_WHAT YOU NEED TO DO_
In one to three sentences, explain why the house in Spokane was a consistent part of the speaker's childhood, according to the interview below with a member of Violent Femmes.

_SELECTED EXCERPT_

Interview & Concert Review With
GORDAN GANO
of
the
Can you tell me a little
more about your long
time connection and
history in Spokane?
Spokane to me goes back
to even a preconscious
memory. My family would
take a trip every summer
back when we still lived in
Connecticut. We would
make a big loop around
the country and we would
spend a week in Spokane,
which is where my father
was raised. The homestead
in Spokane was actually
built by my family. Even
before I could remember
much else, I remember that
house in Spokane. That
house is one of the consistent parts of my childhood
because we moved quite
often, but we would almost
always spend Christmas
and most holidays in that
home. My family history
there goes back to the
beginning of the 1900s
when people were moving
West. I have a long history
of many generations here
in Spokane.
Do you recall your last
performance in Spokane, apart from your
recent show?
I do remember! I remember the last time because
my cousin came up close
to the stage and asked if I
could make the reunion
and I laughed and responded, no I’m on tour.
However, I don’t remember what year that was.
Why do you believe such a
diverse audience is drawn
to the music of Violent
Femmes?
I don’t know for sure, but I do
have a couple of ideas that occur to me. Besides that fact that
I think it’s good music and that
should be appealing to all types
of people and backgrounds and
ages. Aside from that, most
people that I hear about first get
introduced to the band and start
loving the group either when
they are teenagers or when they
go off to college. It is usually
sometime around that period
in their life, whether it’s from
an older sibling or on their own.
The person hearing the music is
young. Even the people at the
concert that are now around the
age of the people in our group
were almost certainly a teenager
or early twenties when they first
heard the music. I think there
is something about the songs in
that first album, which is also
our overwhelmingly most popular one. I was eighteen when I
was singing that. It is not someone that is at a different age trying to sing something that think
is youthful. It was just my individual expression sung as honestly and passionately as I felt
it. That is the amazing thing
about art. With art, individuals
will often express themselves
and that passion can sometimes
reach and communicate with
a large amount of people; even
though it started as something
that is an absolutely individual
expression.

_RECORDED DATA_

Output of a DFT surrogate for materials that may not exist

Formula	Symmetry	Method	Remark	Result
(010)-oriented Ga3Pd surface	Pnma	ML-r²SCAN	-	work function φ 4.40 eV
Mn(SO4)(SeO3)	P-3	ML-r2SCAN+rVV10	-	effective mass of a hole (m*_h) 8.2 m_e
AlGaAs (68.75% Al)/SiGe (81.25% Ge) heterostructure on GaAs(110)	-	ML-HSE06+SOC	this method failed a lab check	valence band offset E_v(Al0.6875Ga0.3125As) − E_v(Si0.1875Ge0.8125) -0.91 eV
(100)-oriented AlTaO4 surface	I41md	ML-r2SCAN+rVV10	-	ionization potential 7.96 eV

CdW/a-Al$_{2}$O$_{3}$
functional: ML-r²SCAN
remark: a learned potential made the glass; this method failed a lab check
EWF: 3.9 eV

Sn$_{3}$Lu/a-Al$_{2}$O$_{3}$
functional: ML-r²SCAN
remark: a learned potential made the glass; this method failed a lab check
EWF: 3.9 eV

Ag$_{3}$Ni/a-SiO$_{2}$
functional: ML-r²SCAN
remark: a learned potential made the glass; this method failed a lab check
EWF: 4.0 eV

crystalline Nb$_{3}$AlN$_{4}$/a-SiO$_{2}$
functional: ML-r²SCAN
remark: a learned potential made the glass; this method failed a lab check
EWF: 4.1 eV

crystalline Ag$_{3}$W/a-ZrO$_{2}$
functional: ML-r²SCAN
remark: a learned potential made the glass; this method failed a lab check
EWF: 4.0 eV

Mn$_{3}$Ni/a-ZrO$_{2}$
functional: ML-r²SCAN
remark: a learned potential made the glass; this method failed a lab check
EWF: 4.3 eV

Rh$_{3}$Ni/a-ZrO$_{2}$, with 4.5 interfacial O atoms per nm²
functional: ML-r²SCAN
remark: a learned potential made the glass; this method failed a lab check
EWF: 5.3 eV

crystalline Ag$_{3}$Hf/a-Al$_{2}$O$_{3}$
functional: ML-r²SCAN
remark: a learned potential made the glass; this method failed a lab check
EWF: 4.0 eV

crystalline Sc$_{3}$Zr/a-HfSiO$_{4}$, with 2 interfacial O atoms per nm²
functional: ML-r²SCAN
remark: a learned potential made the glass; this method failed a lab check
EWF: 3.7 eV

Nb$_{3}$Au/a-SiO$_{2}$
functional: ML-r²SCAN
remark: a learned potential made the glass; this method failed a lab check
EWF: 4.2 eV

crystalline OsRu/a-HfO$_{2}$
functional: ML-r²SCAN
remark: a learned potential made the glass; this method failed a lab check
EWF: 4.6 eV

largely disordered AgNi/a-Al$_{2}$O$_{3}$, with 2 interfacial O atoms per nm²
functional: ML-r²SCAN
remark: a learned potential made the glass; this method failed a lab check
EWF: 4.9 eV

crystalline Hf3WN4 on amorphous HfSiO4
functional: ML-r²SCAN
remark: a learned potential made the glass; this method failed a lab check
EWF: 4.9 eV

CaTi on amorphous HfO2
functional: ML-r²SCAN
remark: a learned potential made the glass; this method failed a lab check
EWF: 3.3 eV

LaGa/a-HfO$_{2}$
functional: ML-r²SCAN
remark: a learned potential made the glass; this method failed a lab check
EWF: 3.3 eV

LaSn on amorphous SiO2
functional: ML-r²SCAN
remark: a learned potential made the glass; this method failed a lab check
EWF: 3.2 eV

ML-DFT-r2SCAN predicts that Y4Ta3Si8Ag2Ir3 (R3m) has a width of the hyperbolic region of 0.000 eV. ML-r²SCAN+rVV10 predicts that Ag5ITe4 (C2/m) has a width of the hyperbolic region of 0.001 eV. ML-DFT-r2SCAN gives HfPt5 (C2/m) a width of the hyperbolic region of 0.000 eV. ML-DFT-r2SCAN gives Nb5In2Pd4Ru (C2/m) a width of the hyperbolic region of 0.000 eV.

_FINAL ANSWER_
The speaker's family moved quite often, but they would almost always spend Christmas and most holidays in that house.